Vancouver chef turns ‘trash’ into treasure


Lauren Kramer, Contributing Editor

Published on
April 23, 2014

When Frank Pabst started his Unsung Heroes sustainable seafood festival at Vancouver’s Blue Water Café 10 years ago, his main motivation had nothing to do with increasing traffic at this trendy, fine-dining hot spot. A founding member of the Vancouver Aquarium’s Ocean Wise conservation program, the 47-year-old executive chef was driven by a sense of responsibility to initiate, promote and improve the festival held each February. He hoped to bring awareness to local, niche seafood species that are often overlooked, and to avoid species that he deems unsustainable.

“Being a chef at a seafood restaurant and the father of two children, sustainability is kind of a no-brainer,” he says. “I have a responsibility to choose seafood that’s sustainable, plentiful and high quality. I want to make sure that in 10 years, when my kids are adults, there’s still salmon and halibut around and they can enjoy going out and seeing all these fish on restaurant menus.”

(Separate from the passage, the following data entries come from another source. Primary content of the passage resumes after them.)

At the PET-OMat-S (machine-learned potential) level, InGaAlAs3 [Pmm2] shows a polycrystalline shear modulus in the Voigt-Reuss-Hill approximation of 32.39 GPa, a modulus of elasticity (Hill average) of 81.67 GPa, a Poisson's ratio (Hill) of 0.261, an empirical Vickers hardness estimate of 4.891 GPa, a polycrystalline P-wave velocity of 4.603 km/s and a speed of sound (shear waves, polycrystal) of 2.618 km/s.

At the PET-OMAD-S (machine-learned potential) level, WReO$_6$ [P4/mmm, no. 123] shows a polycrystalline shear modulus in the Voigt-Reuss-Hill approximation of 126.3 GPa, a modulus of elasticity (Hill average) of 322.5 GPa, a Poisson's ratio (Hill) of 0.276, a polycrystalline P-wave velocity of 7.548 km/s, a speed of sound (shear waves, polycrystal) of 4.197 km/s and a Debye temperature from elastic constants of 584.6 K.

According to SevenNet-0 (machine-learned potential), beta-Sn$_3$N$_4$ [P6$_3$/m, no. 176] has a polycrystalline shear modulus in the Voigt-Reuss-Hill approximation of 28.41 GPa, a modulus of elasticity (Hill average) of 78.03 GPa, an elastic stiffness coefficient c$_{11}$ of 142.7 GPa, an elastic stiffness coefficient c$_{12}$ of 91.24 GPa, an elastic stiffness coefficient c$_{13}$ of 63.31 GPa and an elastic stiffness coefficient c$_{33}$ of 206.1 GPa. Experimentally, Sn3N4 (γ, spinel, Fd-3m) has a shear modulus of 64 GPa (nanoindentation).

At the SevenNet-0 (machine-learned potential) level, BaSrPb$_2$O$_6$ [Cmmm, no. 65] shows a polycrystalline shear modulus in the Voigt-Reuss-Hill approximation of 50.03 GPa, a modulus of elasticity (Hill average) of 128.8 GPa, a Poisson's ratio (Hill) of 0.287, a polycrystalline P-wave velocity of 4.682 km/s, a speed of sound (shear waves, polycrystal) of 2.561 km/s and a Debye temperature from elastic constants of 337.4 K.

At the DFT-PBEsol level, SrMgTe$_2$ [P4/mmm, no. 123] shows a polycrystalline shear modulus in the Voigt-Reuss-Hill approximation of 23.50 GPa, a modulus of elasticity (Hill average) of 58.98 GPa, an elastic stiffness coefficient c$_{11}$ of 71.01 GPa, an elastic stiffness coefficient c$_{12}$ of 34.01 GPa, an elastic stiffness coefficient c$_{13}$ of 15.36 GPa and an elastic stiffness coefficient c$_{33}$ of 89.88 GPa.

According to PET-OMat-S (machine-learned potential), VTaNbC$_3$ [P3m1, no. 156] has a polycrystalline shear modulus in the Voigt-Reuss-Hill approximation of 183.4 GPa, a modulus of elasticity (Hill average) of 454.4 GPa, an elastic stiffness coefficient c$_{11}$ of 522.6 GPa, an elastic stiffness coefficient c$_{12}$ of 168.8 GPa, an elastic stiffness coefficient c$_{13}$ of 182.1 GPa and an elastic stiffness coefficient c$_{33}$ of 495.8 GPa.

At the DFT (LDA) level, Cs$_2$SnBr$_6$ [Fm-3m, no. 225] (constrained to the Cs$_2$SnI$_6$ lattice) shows a polycrystalline shear modulus in the Voigt-Reuss-Hill approximation of 2.47 GPa, a modulus of elasticity (Hill average) of 5.41 GPa, an elastic stiffness coefficient c$_{11}$ of 6.11 GPa, an elastic stiffness coefficient c$_{12}$ of 0.28 GPa and an elastic stiffness coefficient c$_{44}$ of 2.21 GPa.

At the PET-OMat-S (machine-learned potential) level, TaMo$_5$N$_6$ [Cm, no. 8] shows a polycrystalline shear modulus in the Voigt-Reuss-Hill approximation of 152.9 GPa and a modulus of elasticity (Hill average) of 400.5 GPa.

According to GFN1-xTB (tight binding), Al$_4$PAs$_3$ [Amm2, no. 38] has a polycrystalline shear modulus in the Voigt-Reuss-Hill approximation of 30.46 GPa and a modulus of elasticity (Hill average) of 79.51 GPa.

At the MACE-MPA-0 (machine-learned potential) level, RuCo2Pt3Ni2 [P4mm] shows a polycrystalline shear modulus in the Voigt-Reuss-Hill approximation of 102.3 GPa, a modulus of elasticity (Hill average) of 266.9 GPa, an elastic stiffness coefficient c$_{11}$ of 406.6 GPa, an elastic stiffness coefficient c$_{12}$ of 121.3 GPa, an elastic stiffness coefficient c$_{13}$ of 179.4 GPa and an elastic stiffness coefficient c$_{33}$ of 288.6 GPa.

According to PET-OMAD-S (machine-learned potential), InB$_5$N$_3$As$_3$ [Cm, no. 8] has a polycrystalline shear modulus in the Voigt-Reuss-Hill approximation of 82.78 GPa and a modulus of elasticity (Hill average) of 206.3 GPa.

According to PBEsol+D3(BJ), Cd$_2$HgSe$_3$ [P3m1, no. 156] has a polycrystalline shear modulus in the Voigt-Reuss-Hill approximation of 11.99 GPa, a modulus of elasticity (Hill average) of 33.82 GPa, an elastic stiffness coefficient c$_{11}$ of 87.68 GPa, an elastic stiffness coefficient c$_{12}$ of 57.12 GPa, an elastic stiffness coefficient c$_{13}$ of 49.39 GPa and an elastic stiffness coefficient c$_{33}$ of 83.93 GPa.

According to MACE-MPA-0 (machine-learned potential), IrV$_3$O$_8$ [C2/m, no. 12] has a polycrystalline shear modulus in the Voigt-Reuss-Hill approximation of 81.23 GPa, a modulus of elasticity (Hill average) of 216.0 GPa, a Poisson's ratio (Hill) of 0.329, a polycrystalline P-wave velocity of 7.180 km/s, a speed of sound (shear waves, polycrystal) of 3.622 km/s and a Debye temperature from elastic constants of 550.9 K.

At the PET-OMat-S (machine-learned potential) level, YAlN$_2$ [P4/mmm, no. 123] shows a polycrystalline shear modulus in the Voigt-Reuss-Hill approximation of 134.8 GPa, a modulus of elasticity (Hill average) of 322.1 GPa, an elastic stiffness coefficient c$_{11}$ of 366.7 GPa, an elastic stiffness coefficient c$_{12}$ of 58.49 GPa, an elastic stiffness coefficient c$_{13}$ of 97.40 GPa and an elastic stiffness coefficient c$_{33}$ of 341.3 GPa.

At the SevenNet-0 (machine-learned potential) level, LuZnSn [Ima2] (remark: doubtful: it relaxed to a cell whose proportions differ from the given one's by over 8%) shows a polycrystalline shear modulus in the Voigt-Reuss-Hill approximation of 10.82 GPa, a modulus of elasticity (Hill average) of 30.72 GPa, a Poisson's ratio (Hill) of 0.420, a polycrystalline P-wave velocity of 2.956 km/s, a speed of sound (shear waves, polycrystal) of 1.100 km/s and a Debye temperature from elastic constants of 132.2 K.

At the MACE-MPA-0 (machine-learned potential) level, Fe$_2$Pt$_2$Pd$_3$ [I4/mmm, no. 139] shows a polycrystalline shear modulus in the Voigt-Reuss-Hill approximation of 55.64 GPa, a modulus of elasticity (Hill average) of 150.9 GPa, an elastic stiffness coefficient c$_{11}$ of 264.2 GPa, an elastic stiffness coefficient c$_{12}$ of 91.06 GPa, an elastic stiffness coefficient c$_{13}$ of 165.1 GPa and an elastic stiffness coefficient c$_{33}$ of 199.3 GPa.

It’s no coincidence that the festival takes place in February, when West Coast salmon are out of season. The goal of the menu is to encourage diners to try underutilized species by packaging them with more familiar ingredients. The sturgeon liver is served as a pâté with white anchovy bruschetta, marinated red pepper and buffalo mozzarella, while the sardine is stuffed with pine nut gremolata and wrapped in a thin sheet of fried bread and the herring tartare is paired with ginger, shiso and green onion and ponzu sauce. Among the 12 items on the Unsung Heroes menu are jellyfish, mackerel, octopus, seaweed salad, sea cucumber and whelk, and all of them are priced between USD 9 (EUR 6.51) and USD 12 (EUR 8.86) per entrée. Previous years have featured steamed gooseneck barnacles and poached periwinkles.